Microinteraction Design

Microinteractions book cover
Microinteractions: Designing with Details by Dan Saffer, published by O’Reilly Media, 2013.
I’ve been hearing about microinteraction design rather a lot in the last couple of weeks. This morning, a coworker sent me a link to an article on Fast Company about Dan Saffer’s book, Microinteractions: Designing with Details.

The Future Of UX Design: Tiny, Humanizing Details (posted on July 2, 2013)

(It’s worth reading not just for the article but for the comments, as well – they’re pretty amusing!)

I really like the philosophy of microinteraction design. It appeals to what I understand about neurology – that we’re evolved to be paleolithic hunter-gatherers and our brains are wired to take in all the little details of our surroundings (animal sign for food and danger, edible plant sign, water sign, weather sign). Our fundamental functioning of mind is based on being hyperaware of the details around us, the visceral input that informs all of our interactions with the world. It’s the details that wake up our full attention and spur our brains to engage at their fullest capacity. It’s the details that make things really real for us. Microinteractions fulfill a similar role in a digital environment as visceral input in the analog world.

In particular, I like microinteraction design as an alternative to skeuomorphism – which does have legitimate uses (particularly for people who aren’t entirely comfortable in digital environments) but tends to be inelegant, clunky, and overly relied upon as a crutch for bad designers.

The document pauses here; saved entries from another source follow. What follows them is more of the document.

Computed values

the reaction CNH2* → NH2* + C* on Ni/Si-terminated NiSi(111) by rev-vdW-DF2 (remark: not checked against measurements; the surface itself rearranges) -> reaction energy with each species adsorbed separately -0.41 eV
dimolybdenum carbide (No. 60), Al diffusing by the vacancy mechanism, on the Mo site, paired with a V_Mo, axes a < c < b by HSE06 on r2SCAN geometries (remark: not checked against measurements; a hybrid on so coarse a k-mesh is unreliable in a metal; activation energies built on it missed their lab check) -> migration energy along [101] 2.70 eV
cubic diamond (carbon), substitutional N impurity, BTE-RTA, T = 300 K, q = -1, n_def = 1e20 cm⁻³, carrier-phonon scattering not included by HSE06 (partly with r2SCAN force constants) + T-matrix and Boltzmann transport (remark: the same calculation in r2SCAN missed its lab check on dopants that give free carriers; from a small supercell, whose images affect the defect strongly) -> phonon frequency at 50% thermal conductivity accumulation 6.7 THz, cutoff phonon mean free path for 50% accumulation of κ_lat 1400 nm
isolated neutral Al–Cd diatomic system, lowest-energy electronic solution found, head-on encounter, energy as ECM by scalar-relativistic Hartree-Fock (remark: not checked against measurements) -> internuclear separation at closest approach for E = 1 eV 2.314 angstrom, internuclear separation at closest approach for E = 3 eV 2.002 angstrom, internuclear separation at closest approach for E = 10 eV 1.614 angstrom, internuclear separation at closest approach for E = 30 eV 1.300 angstrom, internuclear separation at closest approach for E = 100 eV 1.014 angstrom, internuclear separation at closest approach for E = 300 eV 0.777 angstrom
polar orthorhombic (Pca21) Hf0.5Zr0.5O2 with Ti on 6.25% of the cation sites, (111) film at 0% biaxial strain, one quasi-random Hf15Zr15Ti2O64 cell, single domain, axis 1 the long one and 3 along the polarization as counted from fluorite by r2SCAN meta-GGA (remark: not checked against measurements) -> out-of-plane d33,f of a substrate-clamped film -2.71 pm/V
GaAs (F-43m), ordered alloy with Mg on 1 of 8 Ga sites, neutral Ga7MgAs8 cell of symmetry F-43m by r2SCAN meta-GGA -> average lattice parameter a referred to the host unit cell 5.707 angstrom, volume change per Mg atom relative to the pure host 7.2 Å³
orthorhombic tantalum(V) nitride, S atom occupying a N lattice site, Wyckoff position 8f, coordinated by 3 Ta at 2.01 Å on average by r2SCAN with HSE06 band edges + a hydrogenic model with r2SCAN's band mass (remark: this method missed its lab check) -> donor level (+/0) above Ev 2.27 eV, donor level (+/0) below Ec 0.00 eV
NiCl2(NH3) → NiCl(NH3) + Cl (gas phase) by B2GP-PLYP-D3(BJ)//ωB97X-D3(BJ) (remark: not checked against measurements) -> BDE(0 K) 2.77 eV
CdI2-type vanadium diiodide by rev-vdW-DF2 (remark: open d shells are described poorly without a U) -> top of the phonon spectrum, neglecting LO/TO splitting 216 cm^-1, zero-point vibrational energy 0.022 eV per atom, molar vibrational entropy at 298 K (per mole of formula units) 126.6 J/(mol K)
a-In–Ga–Zn–O with cation ratio In:Ga:Zn = 1:1:2, In atom (bonded to 5 O at 2.10 to 2.19 Å), defect-free, melt-quenched sample 3 by r2SCAN with semicore states (remark: such values missed their lab check, which had only other elements; a learned potential made the glass) -> nuclear quadrupole interaction constant C_Q(¹¹⁵In) 207 MHz
nickel disilicide (No. 225), freestanding (110) thin film (t = 1.14 nm), d = 6 ML, current parallel to [1-10], T = 300 K by RPBE on rescaled r2SCAN geometries (remark: not checked against measurements) -> ballistic conductance per unit width at E − EF = -0.2 eV 6.10 G₀/nm, ballistic conductance per unit width at E − EF = -0.1 eV 5.77 G₀/nm, ballistic conductance per unit width at E − EF = +0.1 eV 5.55 G₀/nm, ballistic conductance per unit width at E − EF = +0.2 eV 6.29 G₀/nm
monoclinic hafnium oxide (No. 14), Sc atom occupying a Hf lattice site by r2SCAN with HSE06 band edges + a polaron self-interaction correction (remark: a charge may not be stable; this method missed its lab check on levels) -> no-phonon line energy for electron trapping by the defect in charge state 0 4.88 eV, lattice reorganization energy λ (e⁻ capture, initial q = 0) 1.06 eV, mean phonon energy ħω for electron capture at q = 0 51 meV, Huang–Rhys factor (lower bound) for electron capture in the 0 charge state 20.9, classical electron capture barrier for charge state 0 3.45 eV, photoluminescence linewidth at 300 K for recombination of a conduction-band electron with the defect in charge state 0 0.63 eV
the gas-phase reaction Zr(iPr)(OMe)3 → ZrH(OMe)3 + propene by PBE0-D3(BJ) (remark: not checked against measurements) -> one-step enthalpic barrier at 298 K 132.6 kJ mol⁻¹, STS − S_reactants at 298 K and 1 bar, single step -18 J/(mol K)
first transition state in the aqueous cleavage of the B-F bond of [B(OH)3-F]⁻ by water, 3 further explicit waters, in pure water, dissociative path; at this point: B-F breaks by B3LYP-D4/C-PCM -> d(B–F) for the bond to the leaving group 1.966 angstrom, imag. freq. (abs. value) 241 cm^-1
aqueous cleavage of the Si-H bond of Si(AsH2)(SiH3)(OH)-H (a cluster model of silicon with arsenic) by water, associative mechanism, in pure water, 3 extra water molecules treated explicitly by ωB97M-V/SMD//B3LYP-D4 (remark: this method missed its lab check) -> electronic complexation energy (reactant complex minus separated reactants) -30.8 kJ mol⁻¹, E_elec rel. to isolated reactants (TS1, Si-O formation, 2 × H transfer) 51.0 kJ mol⁻¹, E_elec rel. to isolated reactants (INT, adduct) 47.5 kJ mol⁻¹, electronic energy of TS2 (Si–H bond cleavage and H transfer) relative to separated reactants 61.8 kJ mol⁻¹, product complex (PC) electronic energy relative to infinitely separated reactants -88.2 kJ mol⁻¹
wurtzite ZnO (P63mc), vacancy of Zn, net spin 1 μB at charge -1 and 0 μB at charge -2 by r2SCAN meta-GGA -> mass-weighted structural difference ΔQ = (Σ mi ΔR_i²)^½ between charge states -1 and -2 0.76 amu^½ Å, largest atomic displacement between the -1 and -2 charge states 0.07 angstrom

As my coworker summed up microinteraction design:

Indeed, details are everything – people pay attention to their comprehensive experiences, whether it’s IRL on online. Sites that are enjoyable to navigate/explore are products of thoughtful planning and design; since users have become much more discerning about site structure/features, more sophisticated (but not overly complicated) design approaches are needed.

I love this design philosophy and I’m eager to see what we can do with microinteractions.